Thompson’s genius—and mischievous personality—is best seen at Jasper’s ninth hole, Cleopatra, one of Canada’s signature par-threes. The 231-yarder plays downhill to a steep-sided and heavily bunkered green framed by the backdrop of distant Pyramid Mountain. Inspired by the mountain’s name, Thompson painstakingly moulded the ninth’s greenside bunkers into the voluptuous form of the ancient Egyptian queen. Unamused by Thompson’s gag, hotel officials ordered the architect to go back and mask Cleopatra’s charms.

Banff Springs Golf Course

Alberta’s iconic Fairmont Banff Springs Golf Course. (Image: Fairmont)

Banff Springs Golf Course, Alberta

Designed in the late 1920s by Stanley Thompson, the Banff Springs Golf Course and the Fairmont hotel that looms like a fairy-tale fortress on the cliffs overhead have become totemic symbols of the Canadian game, recognized by golfers around the world.

The course, the first anywhere to cost more than $1 million, includes Canada’s most celebrated hole, the par-three Devil’s Cauldron, which Thompson set beside an almost surreally picturesque glacial lake.

Wherever he could, the Toronto-born architect left nature alone, taking his routing through tunnels of fir trees, while bringing into play the Spray and Bow Rivers. Following his artistic triumphs first in Jasper and then Banff, Thompson took his place among the world’s top golf architects.
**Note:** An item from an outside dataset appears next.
164, "symmetry": "Au (∥ b)", "relative_intensity": 1, "raman_active": false, "kinetic_energy": "O 71%", "motion": "shifts CO₃ groups"}, {"frequency_cm-1": 166, "symmetry": "Bu (⊥ b)", "relative_intensity": 0, "raman_active": false, "kinetic_energy": "O 59%, La 28%"}, {"frequency_cm-1": 167, "symmetry": "Ag", "relative_intensity": null, "raman_active": true, "kinetic_energy": "O 52%, La 29%"}, {"frequency_cm-1": 167, "symmetry": "Au (∥ b)", "relative_intensity": 5, "raman_active": false, "kinetic_energy": "O 75%", "motion": "turns CO₃ groups"}, {"frequency_cm-1": 175, "symmetry": "Bg", "relative_intensity": null, "raman_active": true, "kinetic_energy": "O 70%"}, {"frequency_cm-1": 177, "symmetry": "Bg", "relative_intensity": null, "raman_active": true, "kinetic_energy": "O 74%", "motion": "shifts CO₃ groups"}, {"frequency_cm-1": 178, "symmetry": "Bu (⊥ b)", "relative_intensity": 1, "raman_active": false, "kinetic_energy": "O 72%", "motion": "shifts CO₃ groups"}, {"frequency_cm-1": 178, "symmetry": "Ag", "relative_intensity": null, "raman_active": true, "kinetic_energy": "O 60%, La 21%"}, {"frequency_cm-1": 179, "symmetry": "Au (∥ b)", "relative_intensity": 0, "raman_active": false, "kinetic_energy": "O 77%", "motion": "stretches La–O"}, {"frequency_cm-1": 180, "symmetry": "Bg", "relative_intensity": null, "raman_active": true, "kinetic_energy": "O 61%, F 19%"}, {"frequency_cm-1": 184, "symmetry": "Bu (⊥ b)", "relative_intensity": 1, "raman_active": false, "kinetic_energy": "O 51%, F 29%"}, {"frequency_cm-1": 184, "symmetry": "Ag", "relative_intensity": null, "raman_active":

In all the years since, nobody has done it better.

'Cliffhanger' Par Three (Image: Evan Schiller)

‘Cliffhanger’ at Greywolf Golf Course is one of Canada’s signature holes. (Image: Evan Schiller)
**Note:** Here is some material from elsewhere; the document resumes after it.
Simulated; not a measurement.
{"material": "amorphous SiO₂/largely crystalline HfO₂ with an oxide layer of 50% Rb and 50% Ta", "family": "dipole layers between amorphous silica and largely crystalline hafnia", "design": {"dopant": "Rb", "codopant": "Ta", "share": 50}, "added_cations_1e14_per_cm2": {"Rb": 3.63, "Ta": 3.63}, "method": "Learned potentials made this structure. NEP89 quenched the two films, and PET-MAD relaxed them, and then, with every mass set to 25 u, melted the middle of the stack at 5000 K, held it at 3200 K for 4.5 ps, cooled it to 1400 K in 9 ps and then to 100 K, and relaxed it. r²SCAN at 500 eV (PAW, Γ point, dipole correction) then relaxed it for up to 12 steps, towards 0.12 eV/Å. Atoms tagged 0 stayed where the potentials put them, and those tagged 2 moved as one body. The undoped stacks' and crystalline oxides' values were calculated beforehand in the DFT code, with the same PAW files. A threshold shift is the vacuum step of a blank, which is the same stack with a layer of HfO₂, less this stack's.", "check_against_measurements": "This method missed its check: for six elements, differences between mean shifts were 0.32 V off, where 0.25 was allowed and predicting no change gives 0.44. That supports a large change's direction, and not its size. The other quantities are unchecked. No measured shift was compared for Rb.", "limits": "There is no silicon channel, gate metal or fixed charge, and the layer was put at the interface by hand. The potentials have no explicit long-range electrostatics. PET-MAD's energies favour large dipoles more than r²SCAN's do, so it probably exaggerates differences between layers. The slab's free faces can set its gap. The melt's height is fixed by an assumed volume for each oxide, which the added thickness mostly repeats.", "note": "This is one small glass. Its step scatters from glass to glass by 0.6 to 1.2 V, depending on the layer, so only the mean of many is a prediction. A state's shares are as the DFT code divides it among the atoms, and another division would give other shares.", "zero_of_the_shifts": "The blank only adds HfO₂ to HfO₂, which should shift nothing, yet its vacuum step lies 0.26 ± 0.05 V from that of the stack with no layer, for an unknown cause. So the zero of these shifts is unsure by about that much, and those from the blank were mostly more negative than the measured ones.", "threshold_shift_of_all_cells_V": {"mean": -1.18, "standard_error": 0.084, "cells": 128, "mean_from_the_stack_with_no_layer": -0.916}, "r2SCAN": {"vacuum_step_hafnia_less_silica_eV": 0.266, "slab_gap_eV": 3.531, "highest_filled_state_shares": {"Si": 0.0, "O": 0.94, "Hf": 0.03, "Rb": 0.0, "Ta": 0.02}, "lowest_empty_state_shares": {"Si": 0.32, "O": 0.65, "Hf": 0.0, "Rb": 0.03, "Ta": 0.0}, "threshold_shift_V": -2.098, "largest_force_left_eV_per_angstrom": 0.091, "dopants": {"Rb": {"effective_coordination_number": 5.37, "oxygen_bond_angstrom": 2.974, "share_of_its_oxygens_on_Si": 0.52, "share_of_its_oxygens_on_Hf": 0.3}, "Ta": {"effective_coordination_number": 4.86, "oxygen_bond_angstrom": 1.934, "share_of_its_oxygens_on_Si": 0.17, "share_of_its_oxygens_on_Hf": 0.56}}, "Si_O_Si_bridges": 46, "oxygens_on_one_Si": 4, "O_O_bonds": 0}, "structure_from_the_learned_potentials": {"cell_angstrom": [10.5, 10.5, 30.0], "elements": "Si O O O O Si O Si O O O O O O O O Si O O O O Si Si O Si Si Si Si O O O O O O O O O Si O O O Si Si O O O Si O Si Si Si Si O O Si O O O O O O O Si Si O O Si Si O Si O O Hf O O O Hf O O Hf O Hf Hf Hf O O O Hf Hf Hf O O O O O O O O O O O Hf O Hf Hf O O O Hf Hf O Hf O Hf O O O O O Hf Hf O O O O O Hf O O O O Hf Hf O Hf O O O O O O O Hf Hf O O O Rb O Rb Ta O O O Ta O O O Rb Rb Ta Ta O O", "tags": "11111001100110100000000001110111011111111100100110011011011010110000000121211111112121121212121212212222112111111121222221222111221221112222122211111111111111111111", "positions_angstrom": [[1.448, 9.945, 13.248], [3.654, 4.279, 13.027], [8.328, 1.394, 14.041], [4.677, 7.596, 16.169], [4.208, 0.187, 10.506], [8.188, 0.898, 6.914], [1.486, 5.811, 5.265], [2.892, 1.006, 11.037], [1.532, 7.68, 10.401], [5.612, 6.841, 7.262], [10.018, 4.666, 8.525], [7.886, 3.018, 10.039], [9.676, 5.194, 13.417], [2.063, 1.444, 7.885], [9.3, 8.974, 10.184], [3.98, 1.221, 5.937], [5.26, 0.381, 6.507], [0.76, 6.857, 7.581], [5.217, 0.581, 8.108], [10.128, 4.132, 6.018], [8.543, 2.496, 7.241], [6.962, 6.324, 8.06], [1.515, 7.2, 6.174], [6.756, 0.891, 6.102], [4.861, 9.972, 9.216], [2.182, 6.23, 10.883], [9.443, 2.527, 10.459], [9.675, 1.444, 13.269], [9.312, 0.175, 5.94], [3.212, 2.621, 10.993], [7.756, 5.105, 11.657], [3.113, 6.677, 14.41], [3.102, 7.544, 6.388], [0.557, 8.969, 12.268], [6.583, 4.274, 19.304], [2.492, 0.531, 12.516], [6.377, 9.454, 9.857], [0.027, 4.073, 14.253], [1.712, 0.298, 10.158], [10.296, 1.763, 9.272], [6.563, 5.4, 9.352], [3.993, 4.034, 11.453], [1.259, 4.335, 5.979], [4.125, 8.691, 8.523], [1.456, 5.26, 9.864], [7.865, 5.227, 7.195], [2.407, 1.551, 6.255], [9.773, 6.708, 11.284], [9.38, 5.232, 11.829], [0.943, 5.465, 8.402], [9.067, 4.085, 7.274], [7.906, 9.139, 9.242], [5.565, 3.713, 11.136], [0.387, 9.993, 7.804], [0.018, 8.131, 11.004], [0.17, 2.742, 13.378], [1.448, 0.438, 5.559], [9.366, 1.391, 11.622], [1.536, 4.559, 14.59], [7.754, 7.709, 8.493], [10.018, 3.93, 11.085], [8.077, 10.421, 8.259], [6.948, 4.31, 10.495], [2.591, 5.396, 13.685], [0.643, 8.482, 5.622], [5.111, 9.277, 6.183], [0.287, 9.986, 6.181], [4.492, 8.036, 7.066], [2.027, 2.975, 5.521], [0.948, 0.635, 8.806], [1.867, 4.512, 7.482], [1.721, 5.93, 12.385], [8.429, 9.721, 23.196], [9.143, 4.959, 19.042], [4.548, 9.714, 24.682], [5.942, 2.586, 20.918], [10.153, 0.841, 20.591], [2.658, 6.496, 17.207], [8.77, 0.702, 19.173], [2.33, 6.288, 19.293], [6.306, 8.033, 19.141], [4.902, 7.962, 20.657], [0.594, 0.96, 24.293], [2.314, 9.721, 19.19], [7.314, 0.972, 22.913], [8.734, 6.242, 21.109], [6.26, 0.865, 19.004], [5.846, 0.967, 24.307], [7.391, 6.195, 19.279], [3.186, 6.206, 23.202], [3.449, 9.796, 21.008], [1.74, 9.708, 24.721], [5.999, 6.2, 20.804], [4.549, 6.209, 24.684], [3.477, 6.136, 21.057], [1.741, 6.205, 24.721], [8.687, 8.626, 16.473], [6.994, 6.221, 24.735], [1.744, 2.706, 24.72], [0.834, 6.304, 20.82], [4.599, 4.465, 22.719], [0.597, 7.958, 24.298], [4.595, 0.962, 22.721], [0.596, 4.458, 24.297], [2.026, 2.542, 19.185], [5.985, 9.756, 20.956], [4.552, 2.717, 24.676], [8.709, 2.733, 21.007], [7.486, 2.483, 19.427], [10.128, 7.934, 20.625], [4.624, 4.561, 15.84], [4.794, 0.967, 20.559], [6.495, 6.007, 17.464], [10.213, 4.593, 20.672], [9.842, 0.972, 22.709], [3.41, 2.85, 20.871], [9.846, 7.966, 22.714], [4.599, 7.957, 22.724], [9.799, 9.721, 24.667], [5.845, 4.468, 24.309], [8.432, 6.221, 23.202], [3.505, 7.979, 19.248], [7.317, 7.969, 22.916], [6.994, 2.719, 24.729], [6.991, 9.719, 24.726], [8.704, 9.601, 21.101], [4.945, 4.415, 20.597], [9.77, 5.912, 16.832], [2.068, 0.958, 22.905], [9.8, 6.216, 24.675], [8.743, 2.876, 17.821], [8.43, 2.722, 23.198], [3.185, 9.708, 23.204], [1.122, 4.568, 19.028], [7.397, 9.676, 19.518], [0.774, 9.614, 20.764], [9.843, 4.469, 22.713], [2.072, 7.956, 22.912], [7.316, 4.474, 22.918], [2.068, 4.457, 22.907], [0.973, 0.817, 18.986], [9.802, 2.717, 24.669], [5.847, 7.965, 24.311], [3.184, 2.709, 23.198], [0.241, 0.32, 13.854], [2.445, 9.297, 14.315], [1.15, 2.871, 17.323], [6.466, 0.948, 12.264], [3.468, 1.029, 18.991], [3.264, 2.067, 15.585], [2.806, 8.094, 15.882], [3.688, 5.52, 10.774], [3.956, 4.933, 18.798], [8.842, 7.917, 19.022], [10.02, 7.699, 17.217], [9.747, 3.721, 15.591], [0.892, 7.967, 18.789], [0.843, 8.015, 15.951], [9.657, 0.692, 16.417], [7.298, 6.686, 14.859], [10.119, 4.043, 17.446], [4.645, 5.852, 17.046], [0.675, 2.676, 20.678], [2.739, 9.484, 17.167]]}, "structure_after_r2SCAN": {"cell_angstrom": [10.5, 10.5, 30.0], "elements": "Si O O O O Si O Si O O O O O O O O Si O O O O Si Si O Si Si Si Si O O O O O O O O O Si O O O Si Si O O O Si O Si Si Si Si O O Si O O O O O O O Si Si O O Si Si O Si O O Hf O O O Hf O O Hf O Hf Hf Hf O O O Hf Hf Hf O O O O O O O O O O O Hf O Hf Hf O O O Hf Hf O Hf O Hf O O O O O Hf Hf O O O O O Hf O O O O Hf Hf O Hf O O O O O O O Hf Hf O O O Rb O Rb Ta O O O Ta O O O Rb Rb Ta Ta O O", "tags": "11111001100110100000000001110111011111111100100110011011011010110000000121211111112121121212121212212222112111111121222221222111221221112222122211111111111111111111", "positions_angstrom": [[1.334, 9.892, 13.36], [3.61, 4.291, 13.14], [8.195, 1.306, 14.083], [4.311, 7.525, 16.476], [4.181, 0.163, 10.505], [8.188, 0.898, 6.914], [1.486, 5.811, 5.265], [2.859, 0.932, 11.112], [1.498, 7.657, 10.514], [5.612, 6.841, 7.262], [10.018, 4.666, 8.525], [7.861, 3.023, 10.042], [9.576, 5.2, 13.5], [2.063, 1.444, 7.885], [9.276, 8.95, 10.208], [3.98, 1.221, 5.937], [5.26, 0.381, 6.507], [0.76, 6.857, 7.581], [5.217, 0.581, 8.108], [10.128, 4.132, 6.018], [8.543, 2.496, 7.241], [6.962, 6.324, 8.06], [1.515, 7.2, 6.174], [6.756, 0.891, 6.102], [4.861, 9.972, 9.216], [2.12, 6.183, 10.973], [9.408, 2.521, 10.5], [9.55, 1.428, 13.332], [9.312, 0.175, 5.94], [3.192, 2.553, 11.159], [7.708, 5.079, 11.686], [2.884, 6.669, 14.548], [3.102, 7.544, 6.388], [0.438, 8.927, 12.368], [6.201, 4.181, 19.568], [2.461, 0.351, 12.557], [6.368, 9.452, 9.85], [-0.126, 4.088, 14.408], [1.697, 0.287, 10.163], [10.283, 1.753, 9.307], [6.557, 5.392, 9.352], [3.952, 4.011, 11.571], [1.259, 4.335, 5.979], [4.125, 8.691, 8.523], [1.441, 5.274, 9.865], [7.865, 5.227, 7.195], [2.407, 1.551, 6.255], [9.721, 6.674, 11.326], [9.326, 5.209, 11.903], [0.943, 5.465, 8.402], [9.067, 4.085, 7.274], [7.903, 9.138, 9.254], [5.518, 3.718, 11.173], [0.387, 9.993, 7.804], [-0.035, 8.097, 11.08], [-0.042, 2.763, 13.52], [1.448, 0.438, 5.559], [9.308, 1.398, 11.67], [1.423, 4.484, 14.672], [7.754, 7.709, 8.493], [9.985, 3.923, 11.133], [8.077, 10.421, 8.259], [6.906, 4.299, 10.516], [2.479, 5.36, 13.802], [0.643, 8.482, 5.622], [5.111, 9.277, 6.183], [0.287, 9.986, 6.181], [4.492, 8.036, 7.066], [2.027, 2.975, 5.521], [0.948, 0.635, 8.806], [1.867, 4.512, 7.482], [1.63, 5.829, 12.449], [8.072, 9.618, 23.48], [8.747, 4.74, 19.344], [4.191, 9.612, 24.966], [5.611, 2.491, 21.193], [9.794, 0.747, 20.874], [2.318, 6.394, 17.456], [8.429, 0.628, 19.437], [1.978, 6.182, 19.566], [5.962, 7.934, 19.443], [4.547, 7.87, 20.943], [0.237, 0.857, 24.577], [1.962, 9.628, 19.477], [6.956, 0.87, 23.197], [8.384, 6.134, 21.376], [5.922, 0.784, 19.297], [5.488, 0.864, 24.591], [7.034, 6.091, 19.583], [2.829, 6.103, 23.486], [3.104, 9.693, 21.282], [1.382, 9.605, 25.005], [5.644, 6.098, 21.092], [4.191, 6.106, 24.968], [3.117, 6.027, 21.325], [1.383, 6.102, 25.005], [8.413, 8.615, 16.762], [6.636, 6.118, 25.019], [1.386, 2.603, 25.004], [0.479, 6.209, 21.078], [4.241, 4.362, 23.003], [0.239, 7.855, 24.582], [4.237, 0.86, 23.005], [0.238, 4.355, 24.58], [1.665, 2.437, 19.46], [5.639, 9.668, 21.236], [4.194, 2.614, 24.96], [8.359, 2.622, 21.277], [7.148, 2.412, 19.682], [9.77, 7.836, 20.912], [4.285, 4.511, 16.069], [4.453, 0.878, 20.842], [6.131, 5.925, 17.757], [9.86, 4.486, 20.961], [9.484, 0.869, 22.993], [3.06, 2.749, 21.136], [9.488, 7.863, 22.998], [4.241, 7.854, 23.008], [9.441, 9.618, 24.951], [5.488, 4.365, 24.593], [8.074, 6.118, 23.486], [3.147, 7.878, 19.525], [6.959, 7.866, 23.2], [6.637, 2.616, 25.013], [6.634, 9.616, 25.01], [8.356, 9.509, 21.37], [4.588, 4.311, 20.882], [9.279, 5.843, 17.195], [1.71, 0.855, 23.189], [9.442, 6.113, 24.959], [8.349, 2.774, 17.931], [8.072, 2.619, 23.482], [2.827, 9.606, 23.488], [0.743, 4.472, 19.271], [7.044, 9.592, 19.798], [0.429, 9.509, 21.032], [9.486, 4.366, 22.997], [1.715, 7.853, 23.196], [6.959, 4.372, 23.202], [1.711, 4.354, 23.191], [0.618, 0.72, 19.269], [9.444, 2.614, 24.953], [5.49, 7.862, 24.595], [2.827, 2.606, 23.482], [0.157, 0.347, 13.895], [2.185, 9.259, 14.548], [0.77, 2.76, 17.582], [6.298, 0.81, 12.44], [3.114, 0.921, 19.267], [2.886, 2.053, 15.779], [2.456, 8.005, 16.133], [3.628, 5.487, 10.871], [3.592, 4.831, 19.062], [8.497, 7.799, 19.296], [9.697, 7.614, 17.496], [9.585, 3.827, 15.759], [0.54, 7.871, 19.044], [0.509, 7.772, 16.15], [9.417, 0.625, 16.554], [7.114, 6.328, 15.215], [9.748, 3.948, 17.704], [4.294, 5.76, 17.325], [0.329, 2.584, 20.95], [2.318, 9.374, 17.412]]}, "run_times": ["melt and quench of 2 cells with the learned potential PET-MAD, 64 runs (164 atoms): 2,657 to 6,683 s each on 4 vCPUs (AMD EPYC, Intel Xeon).", "r²SCAN relaxation, 128 runs (164 atoms): 102 to 1,099 s each on 16 vCPUs (AMD EPYC, Intel Xeon).", "HSE06 single point, 4 runs (164 atoms): 450 to 1,037 s each on 16 vCPUs (AMD EPYC, Intel Xeon)."]}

Greywolf Golf Course, British Columbia

From the moment of its unveiling, Greywolf Golf Course‘s par-three Cliffhanger became the most ballyhooed Canadian golf hole since Stanley Thompson’s Devil’s Cauldron in Banff.

Cliffhanger is the star attraction of a Doug Carrick design voted Golf Digest’s best new Canadian course of 1999. Carrick’s drama-filled layout, next door to the Panorama ski and golf resort near the town of Invermere, features tree-lined fairways, mountain views on every hole and almost 500 feet of elevation change.
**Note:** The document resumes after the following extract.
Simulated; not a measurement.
{"material": "MoNi₄ on AlN(10-10)", "family": "contacts to nitride semiconductors", "design": {"semiconductor": "AlN", "face": "(10-10)", "contact": "MoNi4"}, "name": "MoNi₄ on AlN(10-10)", "semiconductor": "AlN", "semiconductor_face": "(10-10)", "contact": "MoNi4", "contact_structure": "relaxed from COD 1523776", "contact_space_group": "I4/m", "spin": "none, so any magnetic order is left out", "terminating_element": null, "segregated_element": null, "method": "Periodic cells of alternating semiconductor and contact, each with two interfaces and its own orientation of the contact, which takes the strain. The learned potential PET-MAD chose each cell's endings and arrangement. Our DFT code then relaxed all but the semiconductor's middle in r²SCAN (PAW, 480 eV). A barrier joins r²SCAN's Fermi level to the bulk's HSE06 band edges through the electrostatic potential in that middle, with spin–orbit coupling in the valence edge. It and the interface energy are means of the cell's two interfaces. The interface energy is against the bulk semiconductor and the strained contact, whose strain energy is the learned potential's, at the chemical potentials given, which are in the middle of any range that is left free, and against the pure element for any added atoms. That with no reservoir has each cell at the potentials that favour it least, of those that the two crystals allow. A relaxation has settled once its forces are under 0.12 eV/Å and the next step promises under 0.03 eV, or once they are under 0.35 eV/Å and two steps have gained under 0.03 eV.", "check_against_measurements": {"summary": "This method failed its comparison with measurements on such contacts. Against published electron barriers of 13 contacts on GaN and AlN, it was 1.16 eV off (root mean square), though studies of n-type and p-type layers differ by more than that among themselves. Within one study, the difference between two contacts was 1.00 eV off, which is worse than the 0.42 eV of predicting none. AlGaN₂, BN, most compounds and interface energies are unchecked. That comparison came before the search was made to favour stoichiometric faces, and a rerun of most of its cases was still worse than predicting none. The calculated gaps of GaN and AlN are 3.15 and 5.61 eV, against a measured 3.43 (Liu et al., MRS Proceedings) and 6.02 (Physical Review B 82, 075208, 2010). So these values are this method's, and aren't known to be a real contact's.", "properties": {}}, "notes": ["with one cell, the barrier is that of the arrangement found, and another search could give a different one", "every interface is clean and at 0 K; the search lets the outer 3 to 4 Å of each crystal mix, which for a reactive metal can take up most or all of the contact, as that may be only 11 Å thick", "the search is short and can miss the lowest arrangement, and the barriers have no image lowering or band bending", "the k-mesh is shifted to leave out the zone's centre, so states at a band's very edge aren't sampled; a negative barrier means that the Fermi level lies in the band, and its size is rough", "VASP supplied the band edges' small steps from the k-mesh to the true extrema, and the spin–orbit shift", "in choosing the cells, any more or less N than a stoichiometric face has was priced at whichever end of the semiconductor's range of chemical potentials favours it least"], "electron_barrier_eV": 3.06, "hole_barrier_eV": 2.55, "hse06_band_gap_eV": 5.61, "interface_energy_J_per_m2": 2.91, "interface_energy_with_no_reservoir_J_per_m2": 2.92, "values_are": "means over the cells", "cells_without_a_result": 0, "barrier_standard_error_eV": 0.27, "barrier_standard_error_is": "from the 0.27 eV by which such a contact's cells usually scatter", "chemical_potentials_against_the_elements_eV": {"Al": -1.63, "N": -1.63, "Mo": -0.09, "Ni": -0.02}, "cells": [{"contact_face": "(100)", "contact_strains_percent": [5.5, -2.2], "area_angstrom2": 61.8, "formula": "Al72Mo12N72Ni49", "electron_barrier_eV": 3.06, "hole_barrier_eV": 2.55, "interface_energy_J_per_m2": 2.91, "rough_electron_barriers_at_the_semiconductors_upper_and_lower_faces_from_the_field_in_its_middle_eV": [3.22, 2.89], "k_mesh": [4, 4, 1], "largest_force_eV_per_angstrom": 0.089, "relaxation_settled": true, "thickest_mixed_layer_angstrom": 0.0, "contact_atoms": 61, "contact_atoms_over_3.6_angstrom_from_the_semiconductors": 40, "structure_from_the_learned_potential": {"lattice_angstrom": [[3.106, 4.974, 0.0], [-9.318, 4.974, 0.0], [-3.076, 4.302, 36.159]], "species": ["Ni", "Ni", "Ni", "Ni", "Ni", "Ni", "Ni", "Ni", "Ni", "Mo", "Mo", "Mo", "Ni", "Ni", "Ni", "Ni", "Ni", "N", "N", "Al", "Al", "N", "Al", "Al", "N", "Al", "Al", "N", "Al", "N", "N", "N", "Al", "N", "N", "Al", "N", "Al", "Al", "Al", "N", "N", "Al", "N", "Al", "N", "N", "Al", "Al", "Al", "N", "Al", "N", "Al", "N", "Al", "N", "Al", "N", "Al", "N", "Al", "N", "Al", "N", "Al", "N", "Al", "N", "Al", "N", "Al", "N", "Al", "N", "Al", "N", "Al", "N", "Al", "N", "Al", "N", "Al", "N", "Al", "N", "Al", "N", "Al", "N", "Al", "N", "Al", "N", "Al", "N", "Al", "N", "Al", "N", "Al", "N", "Al", "N", "Al", "N", "Al", "N", "Al", "N", "Al", "N", "Al", "N", "Al", "N", "Al", "N", "Al", "N", "Al", "N", "Al", "N", "Al", "N", "Al", "N", "Al", "Al", "N", "Al", "Al", "N",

But it’s the par-three signature hole that leaves golfers awe-struck. Cliffhanger requires a long gut-churning carry over the sheer drop of Hopeful Canyon to a green perched along the edges of vertical rock cliffs. Rugged peaks tower in every direction, evergreens strain toward the sky, and from the green, golfers can see for kilometres down an incredibly beautiful mountain valley.

All that’s missing from this picture-postcard setting is a Royal Canadian Mountie standing on guard at the tee.

Predator Ridge Golf Resort, seventh hole at The Ridge Course

The Ridge Course at Predator Ridge Resort. (Image: Predator Ridge Resort)

The Ridge at Predator Ridge, British Columbia

Located just outside the city of Vernon, the 1,200-acre Predator Ridge Resort and real estate development offers a dramatically scenic landscape of clear lakes, fast-rushing mountain streams and wheatgrass meadows. There’s a central lodge, two- and three-bedroom cottages, and two renowned golf courses. The older course, Predator, is a Les Furber design that received a $3.5-million refresh by Doug Carrick in 2018. Predator is a marvellously picturesque layout that wends through rolling hills and tall grasses. But the real star is The Ridge, a brilliant Carrick creation that launched in 2010.

Built at a cost of $10-million, Carrick’s 7,190-yard design seamlessly blends eight completely rebuilt holes of Predator Ridge Resort’s old Peregrine course with 10 spectacular new holes carved through rugged mountain terrain offering cliff-top tee shots and panoramic views of Okanagan Lake far below. Though visually intimidating, The Ridge’s fairways are wider than they at first appear, with dramatic mounds and slopes to help funnel errant shots back into play.

Part of the genius of The Ridge is the careful attention Carrick paid to his forward tees. Golfers playing from up front enjoy many of the same thrilling elevated lift-offs and stunning mountain vistas as their longer-hitting partners at the tips. Pure magic.